You can then use whatever provider, or host your email service... but at least you don't need to change addresses when switching anymore.
Just make sure your domain registrar is renewable from an alternate email in case shit hits the fan you don’t want to be locked out if something interrupts the service and bow your email doesn’t work and you can’t verify who you are… because… your email doesn’t work.
Select who you are setting up your email with (plenty of different providers, Zoho has a basic free plan that would be suitable for a single domain and only a few users at most; Google, outlook etc. also sell services for custom domains)
Configure the DNS records for your domain to whatever your chosen email provider says (MX records to point to the mail server and some records for DMARC & DKIM to prevent your email being spoofed)
Test it all works and start using it
I'm not going to write a full tutorial so if it sounds interesting I suggest you do more research. The email hosting is typically focused at businesses as they are most likely to be wanting to host email on a custom domain.
I started doing this, maybe 15 years ago, but if I look through my spam folder now, most of it is to the email address I used before I began using unique addresses (the rest is to random addresses in my domains that I've never used).
My hypotheses from that are that
there is probably less 'selling of email lists' going on than we think
I'm less interested in dubious internet sites than I used to be
or (most likely) these days, your internet thing has to be offering me some real value if I'm going to consciously give you any of my data.
MXRoute is what I use as my domain's email server and it's good enough. The included browser email clients (it offers multiple) are sort of trash but if you just use your own it's perfect. It's pretty cheap too
If your mail server supports aliases, you can make one for each site you sign up for. Then if you start getting a bunch of spam, you can delete the alias and you will know which site sold your information.

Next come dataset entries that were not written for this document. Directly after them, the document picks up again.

Computed values

Task: estimate the transition-state theory on r²SCAN+rVV10 result for the reaction Ru(EtCp)2 → C14H17Ru* + H* (by C-H scission; Ru(EtCp)2 = bis(ethylcyclopentadienyl)ruthenium) at a full inhibitor layer of methanethiol (bound by MeSH → CH3S* + ½ H2; 6.3 per nm²) on clean Ru(0001) surface (1.57 nm² slab cell, gas phase at 10 Pa) (remark: not checked against measurements; a spectator ligand has slipped on or left its metal; assumes that the H is carried off; the inhibitors move aside, over an unknown barrier; with estimated vibrations).
Answer: log10 of the net rate per site in s⁻¹, ignoring competing reactions (150 °C) -30.8, log10 of the net rate per site in s⁻¹, ignoring competing reactions (250 °C) -25.2 and log10 of the net rate per site in s⁻¹, ignoring competing reactions (350 °C) -21.4

Q: What does r²SCAN+rVV10 give for one H2 molecule in glassy TiSi2O6 (bottleneck in one glass cell, saddle-point geometry, ring composition 3 Ti + 4 Si + 7 O, center-to-nearest-atom distance 2.22 Å in the unperturbed host, shortest contact r(H···O) = 2.05 Å) (remark: a learned potential made the glass)?
A: The harmonic wavenumber of the guest with the glass held still (highest mode) is 4400 cm-1, the harmonic wavenumber of the guest with the glass held still (2nd highest mode) is 740 cm-1, the harmonic wavenumber of the guest with the glass held still (3rd highest mode) is 640 cm-1, the harmonic wavenumber of the guest with the glass held still (4th highest mode) is 550 cm-1 and the harmonic wavenumber of the guest with the glass held still (5th highest mode) is 290 cm-1.

Q: What does rev-vdW-DF2 on r²SCAN+rVV10 geometries give for the reaction Si-CH3 + H2 → Si-H + CH4 of one molecule with one Si-CH3 bond in porous organosilicate glass (SiCOH) with a CH3:Si ratio of 2:3 (Si27C18O45H54 model) (lowest located in a site search for this bond type) (remark: the same calculation in r2SCAN+rVV10 missed its lab check on reaction energies; the glass is a bond-switching model)?
A: The reaction energy (from the free gas and the empty glass, with the by-product removed to the gas, negative if favourable) is -0.11 eV.

Task: estimate the transition-state theory on rev-vdW-DF2//r²SCAN+rVV10 result for the reaction HfI4 → HfI3* + I* at a full inhibitor layer of acetic acid (bound by AcOH → C2H3O2* + ½ H2; 7.4 per nm²), less one molecule per cell, on clean W(110) surface (1.48 nm² slab cell, gas phase at 10 Pa) (remark: not checked against measurements; the inhibitors move aside, over an unknown barrier; with estimated vibrations).
Answer: Arrhenius activation energy of the reaction from the adsorbed state (250 °C) 1.67 eV, log10 of the rate constant of the reaction from the adsorbed state in s⁻¹ (250 °C) -4.0, log10 of the reverse rate constant in s⁻¹ (250 °C) 11.7 and log10 of the forward rate per site in s⁻¹, ignoring the reverse reaction (250 °C) -14.4

Task: estimate the r²SCAN on HSE06 geometries result for the V_N-V_Si complex in orthorhombic disilicon dinitride oxide [Cmc2_1] (charge 0, spin 1/2, about C1 symmetry, nucleus: N with 2 Si at 1.71 to 1.72 Å, with the most spin) (remark: in a test radical the isotropic part was over 25% off the all-electron value).
Answer: isotropic ¹⁴N hyperfine coupling a 49.2 MHz and axial ¹⁴N hyperfine coupling b (A∥ = a + 2b) 38.9 MHz

Q: What does r2SCAN give for a Zn atom (bonded to 3 O; to 4 O without the defect; 2.27 Å from the defect) at an O vacancy (charge 0; the missing O was bonded to 3 In and 1 Zn; nearest metals In at 1.7 Å, In at 2.1 Å, Zn at 2.3 Å, In at 2.4 Å and Zn at 3.3 Å) in amorphous oxide with a metal composition of In:Ga:Zn = 4:1:1 (remark: not checked against measurements; a learned potential made the glass; it may ionize in a larger cell; with the core hole its sign may differ)?
A: The initial-state Zn 1s binding-energy shift (relative to its element's mean in the defect-free film) is 0.40 eV and the initial-state Zn 1s binding-energy shift (relative to the same atom without the defect) is 0.79 eV.

Task: estimate the RPBE//rev-vdW-DF2 result for the reaction TiCp(NH)* + H* → Ti(NH)* + CpH* on N/Ti-terminated TiN(100) (remark: only an estimate, as no saddle converged).
Answer: activation barrier from the separately adsorbed reactants 2.45 eV

Q: What does ωB97X-D3(BJ) give for gaseous GaClI⁺ (singlet, cation of: chloroiodogallium)?
A: The Ga-Cl distance is 2.031 Å, the Ga-I distance is 2.335 Å and the Cl-Ga-I angle is 180 degrees.

Q: What does r²SCAN+rVV10 give for N on Sb's site in free-standing monolayer antimonene (buckled honeycomb)?
A: The most stable charge with Fermi level in mid gap is 0.00 e.

Task: estimate the scalar-relativistic Hartree-Fock result for an isolated neutral Zn–Pt atom pair (lowest-energy state found, zero impact parameter, as a function of c.m. collision energy) (remark: not checked against measurements).
Answer: distance of closest approach (at 300 eV) 0.889 Å, distance of closest approach (at 1000 eV) 0.663 Å and distance of closest approach (at 3000 eV) 0.4899 Å

Q: What does ωB97M-V//ωB97X-D3(BJ) give for the gas-phase dissociation ZrCl3(Me-amd)⁺ → ZrCl3 + Me-amd⁺ (rearranged) (Me-amd: N,N'-dimethylacetamidinato) (remark: not checked against measurements)?
A: The dissociation energy at 0 K is 4.67 eV.

Q: What does rev-vdW-DF2 give for an ordered monolayer of the phosphonic acid C12H27O3P (R-PO(OH)2 → RPO3* + H2, R = dodecyl) on bare Ta(110) surface (molecular coverage 5.21 nm⁻², 2 per periodic cell) (remark: this kind of calculation missed its lab check; such changes were mostly too negative)?
A: The change in work function on coating is -2.95 eV.

Task: estimate the transition-state theory on HSE06-D3(BJ)//r²SCAN+rVV10 result for the reaction RuCpEt(CO)2 → Ru(C5H5)(CO)2* + Et* (RuCpEt(CO)2 = dicarbonyl(cyclopentadienyl)(ethyl)ruthenium) on native oxide of tungsten, modeled as amorphous WO3 with 4.1 OH per nm² (1.46 nm² slab cell, gas phase at 10 Pa) (remark: r2SCAN+rVV10 missed its lab check on sticking probabilities; from a constrained structure, not a true saddle; one patch of a glass that a learned potential made; with estimated vibrations).
Answer: log10 of the rate constant of the reaction from the adsorbed state in s⁻¹ (250 °C) 4.0

Task: estimate the RPBE + transition-state theory with a kT/h prefactor result for an O vacancy near the interface of SiO2 on relaxed Si0.25Ge0.75(001) (0.1 Å into the Si0.25Ge0.75 from interface 1, total charge 0, reaction: Si-Si + H2 → Si-H + H-Si) (remark: one path at one site in one model; not checked against measurements).
Answer: log10 of the zero-point-corrected reverse rate per second (at 125 °C) -5.1 and log10 of the zero-point-corrected reverse rate per second (at 400 °C) 2.5

Task: estimate the HSE06 result for the Fe_Al defect in aluminum arsenide (remark: this method missed its lab check on levels).
Answer: emission width at 300 K (electron capture at charge 0) 0.21 eV

Task: estimate the HSE06 on r²SCAN geometries result for an O atom (bonded to 1 In and 3 Zn; 3.43 Å from the defect) at an O vacancy (charge 0; the missing O was bonded to 3 In and 1 Zn; nearest metals Zn at 1.6 Å, In at 1.6 Å, In at 2.3 Å, In at 2.5 Å and Ga at 3.6 Å) in non-crystalline InGaZnO4 (remark: such values missed their lab check; a learned potential made the glass).
Answer: quadrupole coupling C_Q of ¹⁷O 3.54 MHz

Task: estimate the r2SCAN result for molybdenum divacancy in cubic molybdenum [Im-3m] (remark: this method missed its lab check on diffusion in compounds, but not in pure metals).
Answer: formation energy 6.07 eV

Task: estimate the ωB97M-V//ωB97X-D3(BJ) result for gaseous BCpCl2 (name: dichloro(cyclopentadienyl)borane).
Answer: C 2p share of the extra electron's orbital in the relaxed anion 75 %, B 2p share of the extra electron's orbital in the relaxed anion 10 %, H 1s share of the extra electron's orbital in the relaxed anion 5 %, share of the extra electron's orbital in the relaxed anion that lies outside the free atoms' occupied shells 5 % and root-mean-square radius of the extra electron's orbital in the relaxed anion 2.0 Å

Q: What does ωB97M-V//ωB97X-D3(BJ) give for the gas-phase dissociation AlMe2I⁺ → AlMe2⁺ + I (remark: not checked against measurements)?
A: The dissociation energy at 0 K is 0.78 eV.

Q: What does HSE06 ΔSCF give for an O atom (bonded to 1 Al at 1.82 Å and 2 Zr at 2.05 to 2.18 Å; 1.7 Å from the defect's centre; 1.3 Å into the amorphous ZrO2 from the interface) at an O vacancy (charge +1; spin moment 1 μB; 1.7 Å into the amorphous ZrO2 from the interface) in a stack of amorphous ZrO2 on an amorphous Al2O3 substrate (remark: atoms' shifts narrowly missed their lab check; one small model of the interface; the mean of any spin-split line; includes a wider rearrangement of the stack; the carrier is trapped on other atoms nearby)?
A: The core-level O 1s binding-energy shift (relative to the same atom without the defect) is -0.26 eV.

Task: estimate the ωB97X-D3(BJ) result for gaseous MoCl(NMe2) (name: chloro(dimethylamido)molybdenum).
Answer: Mo-Cl distance 2.314 Å, Mo-N distance 1.925 Å and Cl-Mo-N angle 139 degrees

Task: estimate the r²SCAN+rVV10 result for orthorhombic antipolar HfO2 (space group No. 61, Pbca) containing silicon on 6.25% of its cation sites (ε_xx = ε_yy = -2% referred to the polar phase's (001) plane, this phase's own lowest-energy orientation, one SQS realization, Hf30Si2O64).
Answer: volume per cation site 32.07 Å³ and mean in-plane stress (positive if tensile) -4.7 GPa

Task: estimate the CCSD(T)//ωB97X-D3(BJ) result for the gas-phase silylation reaction BCl3 + SiH4 → BCl2SiH3 + HCl (remark: not checked against measurements).
Answer: reaction enthalpy at 298 K 89.2 kJ/mol

Task: estimate the r²SCAN-D4//ωB97X-D3(BJ) result for the gas-phase dissociative electron attachment e⁻ + InF3(SMe2) → InF2(SMe2)⁻ + F (remark: not checked against measurements).
Answer: thermochemical threshold energy at 0 K 2.17 eV

Q: What does PBEsol give for anatase TiO2 with 1 C for Ti in 8 formula units (stress-free, space group P1, the ideal anatase cell's axes a ≤ b) (remark: not checked against measurements)?
A: The lattice constant a is 3.760 Å, the lattice constant b is 3.824 Å, the lattice constant c is 9.529 Å, the volume per formula unit is 34.24 Å³ and the largest deviation of a cell angle from 90° is 1.6 degrees.

Q: What does PBEsol give for a single Nb adatom on monolayer h-BN (unreacted with the surface) (remark: the same calculation in r2SCAN+rVV10 missed its lab check; the program warned about an electronic state)?
A: The binding energy against the free atom (positive if bound) is 1.12 eV.

Q: What does r²SCAN+rVV10 give for wurtzite AlN co-doped with Ca (33.3% of cation sites) and Ta (16.7% of cation sites) (σ = 0, monodomain, single SQS configuration, Al24Ca16Ta8N48) (remark: this method missed its lab check; functionals disagree widely)?
A: The piezoelectric constant d33,f of a clamped film (along c) is 15.38 pm/V.

Q: What does r²SCAN+rVV10 give for one Cr atom on free-standing monolayer h-BN with a four-atom hole (one N and its three neighbours) whose 6 rim atoms are replaced by O (at the transition state for passing through)?
A: The deformation energy of the sheet is 0.09 eV.

Task: estimate the RPBE ΔSCF on r²SCAN+rVV10 geometries result for a Si atom (in SiH3; bonded to 3 H, and to 3 Cu of the surface; one of 2 alike) of reacted Si2H6 (split into 2 × SiH3 (on Cu)) on clean Cu(111) surface (surface coverage 1.14 nm⁻²) (remark: its lab check passed, but had no case like this; other products may be lower).
Answer: core-level Si 2p3/2 binding energy (from the Fermi level, calibrated to one measured line) 99.65 eV

Q: What does CCSD(T)//ωB97X-D3(BJ) give for the dipolar dissociation (DD) channel e⁻ + AlHI2 → I⁻ + [AlHI]⁺ + e⁻ (gas phase) (remark: not checked against measurements)?
A: The thermochemical threshold energy at 0 K is 7.61 eV.

Task: estimate the r2SCAN result for the Os_Zr defect in baddeleyite (zirconium dioxide) (N↑ − N↓ equivalent to 1 μB at q = -3 and 0 μB at q = -4, higher-lying local minimum at q = -3) (remark: one charge is never the lowest (negative U); such values missed their lab check).
Answer: relaxation energy (charge -3, from the geometry of charge -4) 0.81 eV, Huang Rhys factor (charge -3, from the geometry of charge -4) 18, effective phonon energy (charge -3, along the -3/-4 configuration coordinate) 36 meV, relaxation energy (charge -4, from the geometry of charge -3) 0.78 eV, Huang Rhys factor (charge -4, from the geometry of charge -3) 17 and effective phonon energy (charge -4, along the -3/-4 configuration coordinate) 37 meV

Task: estimate the r²SCAN+rVV10 result for tetragonal (P42/nmc) Hf0.5Zr0.5O2 with Sr on 6.25% of the cation sites and compensating vacancies on 3.12% of the O sites (clamped to the polar phase's (001) plane at -2% biaxial strain, in its own lowest orientation, one quasi-random Hf15Zr15Sr2O62 cell) (remark: the tetragonal cell is distorted, and is tetragonal only on average).
Answer: effective coordination number of O 3.4 and mean bond length of O 2.138 Å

Yes and no... say if you gave the email address [email protected] when signin up and you start receiving garbage on it, you just delete the alias and move on.
The trick is that you can have several aliases go into the same inbox so you only have to check one place, but each thing is given its own IP making it easier to identify and filter culprits.
You know not to trust that site with any more information. Once the alias is deleted, anything sent to it will result in a delivery failure and you won't get any more spam from anyone they sold that address to.